Notice, vocation is not primarily about “serving God” for Luther. He was battling the high view of “contemplation” found in monasticism, which required the rejection of the vocations of marriage and parenthood (the vow of celibacy), the vocations of economic activity (the vow of poverty), and the vocations of citizenship (the vow of obedience, which replaced the authority of secular law with that of the church). Luther denied that “the contemplative life” of monasticism was more spiritual than “the active life” of ordinary Christians living in the world.  The problem with the former was that it tended to isolate Christians from their neighbors, at worse becoming a retreat into oneself. The monasteries claimed to serve God—indeed, to allow for salvation by works—but God in Scripture commands that we love and serve him by loving and serving our neighbors.

“God does not need our good works,” Luther taught. “But our neighbor does.” Our relationship with God is established solely by his grace in the atoning work of Jesus Christ. But then he sends us out into the world to live out our Christian faith in love and service to our neighbors.

Furthermore, God himself, in his providential care for his whole creation, is working through our human vocations. God gives us our daily bread by means of the farmer, the miller, and the baker. He protects us by means of lawful magistrates. He creates and cares for new human beings by means of fathers and mothers. He proclaims his Word and administers his sacraments by means of pastors. He creates beauty by means of artists and musicians.

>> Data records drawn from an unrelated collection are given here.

Computed values

Al8 Ni1 Sc2 in No. 123, (0 0 1)-oriented surface, terminated by 2 Al over Ni and, on the other side, terminated by ScAl over 2 Al by r2SCAN -> mean surface energy γ 1.46 J m⁻², isotropic part of the mean tensile surface stress 2.4 N/m
Ge1 Os1 Sc1 in No. 189, (11-20)-oriented surface, terminated by 2 Os over 3 Ge and, on the other side, terminated by Os over 2 Sc by r2SCAN -> mean surface energy γ 2.33 J m⁻², isotropic part of the mean tensile surface stress 0.7 N/m
Al9 Mn2 in No. 14, (0 0 1)-oriented surface, terminated by a half layer of Al over 3 Al and, on the other side, terminated by a half layer of Al over Mn by r2SCAN -> mean surface energy γ 1.24 J m⁻², isotropic part of the mean tensile surface stress 0.9 N/m
12R-Cs$_2$NaAlF$_6$, (10-11)-oriented surface, terminated by 0.5 F (out of 3 F) over F and, on the other side, terminated by 2.5 F (out of 3 F) over Cs by r2SCAN -> mean surface energy γ 0.57 J m⁻², E$_{SS}$ − E$_V$ (filled surface states) 1.20 eV, energy of the lowest unoccupied surface state below the CBM 1.01 eV, isotropic part of the mean tensile surface stress 0.0 N/m
ordered BaHf$_{0.125}$Ti$_{0.875}$O$_3$ in No. 107, (1 1 0)-oriented surface, terminated by a half layer of O over Ba$_4$Ti$_4$O$_4$ and, on the other side, terminated by a half layer of O over Ba$_4$HfTi$_3$O$_4$ by r2SCAN -> mean surface energy γ 1.29 J m⁻², E$_{SS}$ − E$_V$ (filled surface states) 0.21 eV, isotropic part of the mean tensile surface stress -0.2 N/m
Mo1 Sn2 in No. 180, (10-10)-oriented surface, terminated by Mo$_2$Sn$_4$ over Sn and, on the other side, terminated by Sn over 2 Sn by r2SCAN -> mean surface energy γ 1.17 J m⁻², isotropic part of the mean tensile surface stress 1.3 N/m
Rh1 Si3 Y3 in No. 12, (0 0 1)-oriented surface, terminated by Y over Si and, on the other side, terminated by YSi over YSi by r2SCAN -> mean surface energy γ 1.29 J m⁻², isotropic part of the mean tensile surface stress 1.7 N/m
In2 Ir2 Pd1 Sn1 Y3 in No. 38, (1 3 1)-oriented surface, terminated by 0.5 Pd (out of PdIn) over 2 Ir and, on the other side, terminated by Pd$_{0.5}$In (out of PdIn) over Y by r2SCAN -> mean surface energy γ 1.23 J m⁻², isotropic part of the mean tensile surface stress 1.1 N/m
NdCuIn in P-62m, (11-21) surface, ending in CuIn over Nd and, on the other side, ending in 2 Cu over 2 Nd by r2SCAN -> mean surface energy γ 1.07 J m⁻², isotropic part of the mean tensile surface stress 1.1 N/m
Al6 Tc1 in No. 63, (0 0 1)-oriented surface, terminated by a half layer of Al over 2 Al and, on the other side, terminated by a half layer of Al over TcAl$_2$ by r2SCAN -> mean surface energy γ 1.52 J m⁻², isotropic part of the mean tensile surface stress 1.7 N/m
Ni12 P7 Y2 in No. 174, (11-20)-oriented surface, terminated by Y (out of Y$_2$P) over NiP and P and, on the other side, terminated by Ni over YP (out of Y$_2$P), Ni, NiP and Ni$_2$P by r2SCAN -> mean surface energy γ 1.61 J m⁻², isotropic part of the mean tensile surface stress 0.9 N/m
LiSCN in Pnma, (111) surface, ending in S (out of LiS) over LiN, S, C, C and LiN and, on the other side, ending in S over Li (out of LiS) and C by r2SCAN -> mean surface energy γ 0.12 J m⁻², isotropic part of the mean tensile surface stress 0.2 N/m
Ca6 Ga2 O1 in No. 14, (0 0 1)-oriented surface, terminated by Ca over 2 Ga and, on the other side, terminated by 2 Ca over O by r2SCAN -> mean surface energy γ 0.71 J m⁻², isotropic part of the mean tensile surface stress 0.1 N/m
C$_{12}$H$_8$Hg$_2$I$_4$N$_6$ in No. 2, (1 1 -1)-oriented surface, terminated by I (out of HgNI) over Hg (out of HgNI), I, H (out of CH$_3$), CH$_2$ (out of CH$_3$) and 2 C and, on the other side, terminated by H (out of CH$_3$) over CH$_2$ (out of CH$_3$), 2 C, CN, CH, NI (out of HgNI), C, N, N, C, HgN (out of HgNI) and I by r2SCAN+rVV10 -> mean surface energy γ 0.20 J m⁻², isotropic part of the mean tensile surface stress 0.1 N/m
Mo1 Pt2 Si3 in No. 26, (0 0 1)-oriented surface, terminated by Si over MoPt$_2$ and, on the other side, terminated by 2 Si over MoPt$_2$ by r2SCAN -> mean surface energy γ 2.23 J m⁻², isotropic part of the mean tensile surface stress 1.9 N/m
Ho5 Mg24 in No. 217, (1 0 0)-oriented surface, terminated by Ho over 2 Mg and, on the other side, terminated by 2 Mg over 4 Mg by r2SCAN -> mean surface energy γ 0.90 J m⁻², isotropic part of the mean tensile surface stress 0.4 N/m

To use Aristotelian terms, loving one’s neighbor means to treat other human beings, particularly those we meet in our vocations, as intrinsic, not instrumental goods; that is, we see them as being valuable in themselves, and not just for how we can use them. This holds true for the way husbands and wives need to treat each other, and for the way a Christian business owner treats customers. Luther’s neighbor-centered ethic requires self-denial—bearing the Cross, which is not just suffering but sacrificing oneself for others. Thus, wives submit (an act of self-denial) to their husbands, who “give up themselves” (an act of self-denial) for their wives—thus, in their callings embodying the relationship between Christ and the church (Ephesians 5).

What Transforms Our Work?

Gutting goes on in his essay to criticize capitalism for its view of work. Though Luther’s doctrine of vocation played a major role in the rise of free market capitalism, as many scholars have shown, his focus on self-denial and service to the neighbor give it a different ethical dimension. The free market, according to the Enlightenment, is governed by individuals all pursuing their rational self-interest. Luther would no doubt recognize economic laws as part of God’s ordering of creation. He would acknowledge that fallen human beings do not usually act in selfless love and service to others, but are instead motivated by selfishness and the desire to be served rather than to serve.

Nevertheless, God providentially works through vocation so as to bless others despite the sinner’s evil motives. (A business owner may have selfish motivations, but unless the business meets people’s needs, it will not be successful.) For the Christian, on the other hand, ordinary labor and ordinary relationships can be transfigured, as faith discerns the presence of God, who is active in the humblest of callings. Our vocations become the arena for the Christian life, where sanctification happens, the site of “faith working through love” (Galatians 5:6).

The economy can indeed be a dog-eat-dog, Darwinistic, self-obsessed struggle, which we yearn to escape—-whether on a weekend, a vacation, or retirement. But even the leisure, bought at such a cost, may still keep us trapped within ourselves. The doctrine of vocation, properly understood, frees us from our sinful selves through the gospel as our love for God overflows into love for our neighbors.  Our very work becomes transformed not in its substance—Christian workers mostly perform the same tasks as non-Christian workers—but in its meaning and in its value.